-- TASK BRIEF --
Every line below that includes "velocity" counts toward the total. Report that total alone.

-- INFORMATION GIVEN --
rhombohedral CdMgSTe [R3m], +2% biaxial strain in the (10-10) plane
functional: PBE
a: 4.313 Å
unit-cell parameter c: 22.00 Å
density ρ: 4.091 g/cc
average nearest-neighbor distance: 2.635 Å
smallest first-neighbour distance of sulfur: 2.571 Å
longest S–neighbour distance in the first coordination sphere: 2.604 Å

PdAu [R-3m], -1.5% biaxial strain in the (10-10) plane
functional: WC
DOS within ~0.2 eV of EF: 0.658 states/eV per atom
average Fermi velocity: 5.027 10⁵ m/s

rhombohedral InAl4P5 [R3m]
functional: AM05
remark: doubtful: it includes the strain energy of another functional's geometry
enthalpy of formation: -0.44 eV atom⁻¹

Mg6SiSnGe [Imm2], +2.4% biaxial strain in the (010) plane
functional: vdW-DF-cx
elastic strain energy: 8.636 meV/atom
half-trace of the in-plane stress tensor (compression negative): 2.386 GPa

orthorhombic TaMo3S8 [Pmm2], -2.4% uniaxial strain along [001]
functional: r2SCAN
DOS within ~0.4 eV of EF: 0.216 states/eV per atom

orthorhombic In2B4N3P3 [Amm2]
functional: HSE06@PBE
computed smallest valence-to-conduction band gap at the same k-point: 1.417 eV

orthorhombic SbVCl4I4 [Pmmm], +1.5% shear strain between [100] and [001]
functional: LDA
DOS within ~0.2 eV of EF: 0.447 states/eV per atom
electron spin polarization in an energy window around EF: 45.71 %
maximum local spin moment: 0.912 Bohr magnetons
elastic strain energy: 0.393 meV/atom
shear stress: 0.298 GPa

rhombohedral MgZnSn2O6 [R3]
functional: MACE-MPA-0 (machine-learned potential)
incompressibility: 147 GPa

monoclinic Ti4GeSi7 [C2], +1% uniaxial strain along [001]
functional: r2SCAN
longest Si–neighbour distance in the first coordination sphere: 3.259 Å
average strain perpendicular to the loading direction: -0.128 %

LiLaGeP2 [Pmmm]
functional: PBE
volume per atom: 20.0 Å^3/atom

rhombohedral bismuth ferrite [R3c]
functional: PBEsol
maximum local spin moment: 3.456 Bohr magnetons
experimental value: ordered moment 4.11 μB (rhombohedrally distorted perovskite, single crystal, for Fe)

monoclinic scandium tantalate (ScTaO4) [P2/c], at 10 GPa
functional: LDA
volume per atom: 10.7 Å^3/atom

Zn5Se4Te [I-4m2], +3% shear strain between [110] and [001]
functional: AM05
direction-averaged hole mass mh (harmonic mean): 0.267 m0

1T-titanium diselenide, -0.8% biaxial strain in the (0001) plane
functional: LDA
remark: without LO-TO splitting
maximum zone-center phonon frequency (no LO-TO splitting): 320 1/cm

MoSSe, ultrathin sheet
functional: PBE0@PBE
computed smallest valence-to-conduction band gap at the same k-point: 2.933 eV

β-cristobalite silica [Fd-3m], -1% biaxial strain in the (110) plane
functional: PW91
computed smallest valence-to-conduction band gap at the same k-point: 5.841 eV
experimental value: unstrained SiO2 (P42/mnm): optical gap 8.75 eV (single crystal, 290 K, optical absorption threshold)

rhombohedral BiCu3S3 [R-3]
functional: r2SCAN
remark: doubtful: it includes the strain energy of another functional's geometry
enthalpy of formation: -0.25 eV atom⁻¹
experimental value: BiCu3S3 (P212121): formation enthalpy -209.9 kJ/mol (powder, 298 K, EMF with solid electrolyte)

ZrNbCN [P4/mmm], -0.5% uniaxial strain along [001]
functional: r2SCAN
DOS within ~0.2 eV of EF: 0.356 states/eV per atom
average Fermi velocity: 8.066 10⁵ m/s
elastic strain energy: 0.661 meV/atom
uniaxial stress (+ tensile, − compressive): -3.300 GPa

cubic Ba3WS6 [Fm-3m]
functional: r2SCAN
enthalpy of formation: -1.48 eV atom⁻¹

Ti2SiGe [Pmmm]
functional: PBE+SOC
DOS within ~0.2 eV of EF: 0.576 states/eV per atom

In2GaP3 [Imm2], +0.75% uniaxial strain along [100]
functional: PBE+D3
direction-averaged hole mass mh (harmonic mean): 0.136 m0
elastic strain energy: 0.393 meV/atom
uniaxial stress (+ tensile, − compressive): 0.697 GPa

rhombohedral aluminum hydride (AlH3) [R-3c], -2% uniaxial strain along [0001]
functional: r2SCAN
remark: doubtful
direction-averaged hole mass mh (harmonic mean): 1.512 m0

hexagonal WReS4 [P-6m2], at 2 GPa
functional: rev-vdW-DF2
dilatation ΔV/V: -4.141 %

trigonal Ti4S2Se3Te3 [P3m1]
functional: PBE+D3(BJ)
volume per atom: 21.6 Å^3/atom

-- RESPONSE AREA --
2